McDevitt has encrypted his polemic but not too obscurely: ‘solar monarch’ and ‘red letterhead’ seem to clearly point to tabloid newspaper The Sun. The punning portmanteau 'moneycomb' is brilliant and typically McDevittian.
‘Poem of the Right-Wing Sufferer (Tablet II)’ is a surreal satirical monologue:
midnight, the sun is ink-blotted.
this social death, how to survive?
ill-luck happened, just not cricket. I fell from my privileged class
into a place of no landing-pads,
of black-and-white brutalism, a people with no implants, nonstop
drumming, poems to gods unheard of, some with female names.
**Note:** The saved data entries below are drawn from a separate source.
Estimates, from a fitted model

Columns: ML-estimated band gap [electron volts]; ML-estimated thermal conductivity k [W m⁻¹ K⁻¹]
Pmn2₁ Li₁.₉MgNb₀.₁SnS₄: 2.9 3.49
C₃I₁₆SY₁₂: 0.8 0.85
La₀.₉₅Tb₀.₀₅CuSeO: 2.8 2.19
Na₀.₉₆In₀.₇Sn₁.₃O₄: 3.5 5.8
R3̄m CeCsTe₂: 2.2 0.94
Ba₂BN₂Br: 3.3 2.21
Hf₀.₁Zr₀.₉NF: 3.0 3.80
ZnIn₀.₀₅Ga₁.₉₅Se₄: 2.4 3.33
Cd₀.₉₆₇₂Bi₀.₀₃₉₁Sc₀.₀₀₂₅Se₀.₉₉₁₂: 1.8 3.38
P41212 Te0.96Mo0.04O2: 3.3 2.15
AuGaO₂: 1.7 9.9
Sr₂Ni₀.₄₁Zn₀.₅₉TeO₆: 3.9 1.91
BaRb₂S₂: 3.6 1.37
SiAg₂S₃: 2.8 0.274
Ca₃P₃C₁.₀₅N₅.₉₅: 4.2 4.89
CsEuAsS₂.₅₅Se₀.₄₅: 1.6 0.76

It contains some memorable puns and wordplays: ‘I was a protestant in the realm of the incenses’, ‘I thought I was left-libertarian but — scratched —/ found out in the polling booth I was a right-wing twunt’. The poem has many lurid flourishes: ‘the privileged classes now seemed like holograms from my 23rd/ floor,/ self-aggrandised soldier ants, shouldering artisan breadcrumbs/ all the hours their God sends’—and:
…the vision was of a world upside-down : :
the populace walked on circus mirrors, like tightrope-walkers,
trying to ignore the reflections of distressing crimes high above.
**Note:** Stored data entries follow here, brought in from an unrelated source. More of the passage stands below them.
Neural-network predictions for materials that may not exist (not calculations)

Calculations on the magnesium selenide/Zn0.25Mg0.75Se interface grown on InP(001) with ML-HSE06 + spin-orbit coupling (remark: this method failed a lab check) yield a conduction band offset of the second layer with respect to the first layer of -0.18 eV.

crystal; symmetry; theory; refractive index in the long-wavelength limit
magnesium scandium sulfide (MgSc2S4); #63; ML-r2SCAN shifted to the HSE06 gap; 2.55
La2Se2S; Cmcm; ML-r2SCAN shifted to the HSE06 gap; 2.63
lanthanum arsenate (LaAsO4); #63; ML-r2SCAN shifted to the HSE06 gap; 1.76
Cs2Pb2O3; I213; ML-r2SCAN shifted to the HSE06 gap+SOC; 2.14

1. cubic potassium chloride (100) on a cubic strontium zirconate (110) substrate, fit 2: ML-r²SCAN+rVV10 (remark: this method failed a lab check) work of separation W_sep 0.47 J/m²
2. hexagonal tungsten carbide (10-10) on a cubic gallium phosphide (110) substrate: ML-r²SCAN+rVV10 (remark: this method failed a lab check) work of separation W_sep 1.91 J/m²
3. bcc tantalum (110) on a β-W (100) substrate: ML-r²SCAN+rVV10 (remark: this method failed a lab check) work of separation W_sep 5.83 J/m²
4. perovskite yttrium scandate (110) on a L12 trinickel silicide (111) substrate: ML-r²SCAN+rVV10 (remark: this method failed a lab check) work of separation W_sep 1.82 J/m²
5. R-3c AlF3(01-12) on Ia-3 Pr2O3(100): ML-r²SCAN+rVV10 (remark: this method failed a lab check) work of separation W_sep 1.00 J/m²
6. cubic silicon (100) on a cubic indium arsenide (110) substrate: ML-r²SCAN+rVV10 (remark: this method failed a lab check) work of separation W_sep 1.46 J/m²
7. Fm-3m Pd(111) on Pm-3m SrTiO3(100): ML-r²SCAN+rVV10 (remark: this method failed a lab check) work of separation W_sep 1.52 J/m²
8. hexagonal tungsten mononitride (0001) on a cubic lead selenide (100) substrate: ML-r²SCAN+rVV10 (remark: this method failed a lab check) work of separation W_sep 2.48 J/m²
9. cubic barium fluoride (111) on a cubic boron phosphide (111)B substrate: ML-r²SCAN+rVV10 (remark: this method failed a lab check) work of separation W_sep 0.32 J/m²
10. cubic zirconium dodecaboride (110) on a defect chalcopyrite zinc indium telluride (100) substrate: ML-r²SCAN+rVV10 (remark: this method failed a lab check) work of separation W_sep 1.15 J/m²
11. hexagonal tungsten mononitride (0001) on a tetragonal AlInP2 (112) [zincblende (110)] substrate: ML-r²SCAN+rVV10 (remark: this method failed a lab check) work of separation W_sep 3.40 J/m²
12. cubic strontium fluoride (110) on a hexagonal Nb3S4 (10-10) substrate: ML-r²SCAN+rVV10 (remark: this method failed a lab check) work of separation W_sep 0.93 J/m²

children rioted for the sake of it, hating anyone over 10
and hunting in the streets, little Ashurbanipals chasing cats.
(Ashurbanpial was a Babylonian king). The final poem in this section of the book ‘Tower of Babylon’ is, in stark contrast to McDevitt’s usually completely lower case poems, written entirely in block capitals—this is a powerful threnody to Grenfell, utterly distinctive in McDevitt’s inimitable voice:
THE TOWER OF BABYLON IS A BLACK WICKER BASKET
SMOKING INTO THE AZURE OF PAST-PRESENT-FUTURE
WHERE THE UNACCOUNTABLE DEAD NO LONGER SPEAK
A THOUSAND LANGUAGES IN A THOUSAND WINDOWS.
*
THE CONFUSION WAS ONLY EVER BETWEEN TWO LANGUAGES:
THE LANGUAGE OF THE RICH / THE LANGUAGE OF THE POOR.
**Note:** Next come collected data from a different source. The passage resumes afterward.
Estimates, from a fitted model

# ML-estimated high-frequency dielectric constant; ML-estimated atomic volume [Å³]; ML-estimated formation enthalpy [eV/atom]; ML-estimated fundamental gap [eV]
ZrBr0.7NCl0.3: 5.3 19.00 -1.96 2.65
Pb1.83Mg0.46Nb1.54O6.39: 5.7 13.69 -2.33 3.55
KB3: 6.6 13.91 -0.11 2.09
Al0.1Ga0.9N: 4.97 11.42 -0.81 3.55
La5Sb3As2O18: 3.78 14.40 -2.72 4.22
magnesium hafnate (MgHfO3): 3.74 11.13 -3.55 6.42
SbP: 23.7 23.9 -0.04 0.82
Ni3Rb2Te4: 8.1 28.9 -0.54 0.61
Zr2Ba2HI2N3: 5.6 22.2 -1.59 2.57
Fe12Mg2Sr2O22: 4.83 11.62 -2.04 1.98
Mg0.37Pb1.83Nb1.63O6.39: 5.7 13.84 -2.32 3.55
InAlSb2: 11.8 31.2 -0.21 1.09
Na2Cr2NiSe8: 9.0 22.4 -0.65 0.80
scandium bromide (ScBr3) (No. 62): 3.79 30.5 -1.99 3.96
F4GaTl: 2.68 14.76 -2.57 5.31
RbGe2N3 (No. 36): 4.44 14.15 -0.37 3.24
BiK3Cl6: 2.96 30.5 -1.73 3.42
Zn0.2Cr2S4Cu0.8: 9.7 17.32 -0.81 1.05
Mn2Er2S7: 7.7 20.3 -1.46 1.51
La0.92Ni0.08Cl3: 3.37 26.2 -2.64 4.79
scandium(III) selenide (Sc2Se3) (No. 199): 8.0 23.9 -1.90 1.52
FeRbBr3: 3.31 29.7 -1.34 2.84
PrAlS3: 6.9 20.7 -1.89 2.73
Na2CoSO5: 2.53 12.24 -1.83 3.78
BaCl1.9Br0.1: 2.97 30.2 -2.97 7.61
TlAs2HO6: 3.31 14.07 -1.28 3.97
Ba0.96Sr0.04Al2B2O7: 2.35 14.55 -3.15 6.12
Ga4Cu3Se9: 7.7 22.4 -0.59 1.42
Cs2AlH5: 2.95 20.5 -0.33 4.29
MnScPO: 9.1 14.26 -2.09 0.78
HS: 3.38 16.27 -0.12 3.57
Al6Sr5O14 (No. 14): 2.76 14.43 -3.41 6.01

RICH MOUTHS, POOR EARS, THEY'RE LIKE CHALK AND CHEESE
POOR MOUTHS, RICH EARS, THEY'RE LIKE CHALK AND CHEESE
*
'WE WILL CLAD YOUR TOWER IN SUCH A DRESS OF BEAUTY
IT WILL STAND ON THE HORIZON LIKE A CATWALK MODEL
AND LO! THE UGLY ZIGGURAT THEY BRANDED AN EYESORE
WAS NO LONGER ANATHEMA TO THE HIGH ONES OF BABYLON
*
'THANK YOU FOR PRETTIFYING OUR OUT-OF- DATE ZIGGURAT
BUT NOW WE DON'T FEEL 100% SAFE IN OUR OWN HOMES'
AND LO! THE RICH EARS ONLY LISTENED TO RICH MOUTHS
WHILE THE POOR MOUTHS CONTINUED WITH THEIR BABBLE
*
THE FLAMES OF THE GODS BURNT OFF THE DESIGNER GOWN
AND SPOKE A LANGUAGE NO ONE THERE HAD EVER HEARD
OF HELLS ON EARTH (OF HELLS ON EARTH) NAKED
AND WALLS OF FUME (AND WALLS OF FUME) BARE-FORKED
*
THE HIGH ONES OF BABYLON RESPOND IN RICH LANGUAGE
BUT NOTHING BUT NOTHING BUT NOTHING IS DONE
POOR MOUTHS WILL TELL THE STOREYS FOREVER
BUT RICH EARS HAVE ALREADY SWITCHED OFF / MOVED ON
*
THE TOWER OF BABYLON IS A BLACK WICKER BASKET
THE TOWER OF BABYLON IS A BLACK WICKER BASKET
THE TOWER OF BABYLON IS A BLACK WICKER BASKET
THE TOWER OF BABYLON IS A BLACK WICKER BASKET
​
The image of the scorched tower as a ‘black wicker basket’ is strikingly evocative.
The third book is titled ‘Psychohistory’ and is preceded with an excerpt from the play The Massacre at Paris by Christopher Marlowe. The first poem is simply entitled ‘John Dee’ and is a homage to the eponymous occultist. This is a delightful, picturesque poem showing that McDevitt’s command of language had a sure delicacy of touch when the moment or subject required it:
John Dee your name is talismanic
magic-mirroring friends
to your occluded house for consultation
on the shores of Mortlake
Unobtrusive alliterations trickle through the lines:
not progressing on a steed or a barque today
but by red bus
stopping off at St Mary's to divine your bones
feet shuffling from chancel
to a Christian plaque
remembering you as cleric
— oh man named after the holy delta —
as stained glass honeycombs
empty pews
There’s again the symbolic, colouristic Rimbaudian-Eliotian aspects:
in the green-brown Thames
there are red shrouds
a dust of ochre
Elizabethan wigs
Echoes of the esoteric and occultic convey obscurities but these are not ecliptic:
soon the bench he picnicked on is swallowed
then the tow-path
as the river climbs to its apex
at four o'clock
in Beltane sun
hexing like a Chinese dragon
then magically, impossibly,
stopping and about-turning
to flow east again
Lundrumguffa, called, isn't there
-oh man named after the holy delta -
but only an atmosphere
of DDD
a tree-trunk touching my forehead
whispering of seed-sown grounds
a library of ciphers
The wonderfully evocative name ‘Lundrumguffa’ was that of an evil entity which apparently haunted Dee’s house.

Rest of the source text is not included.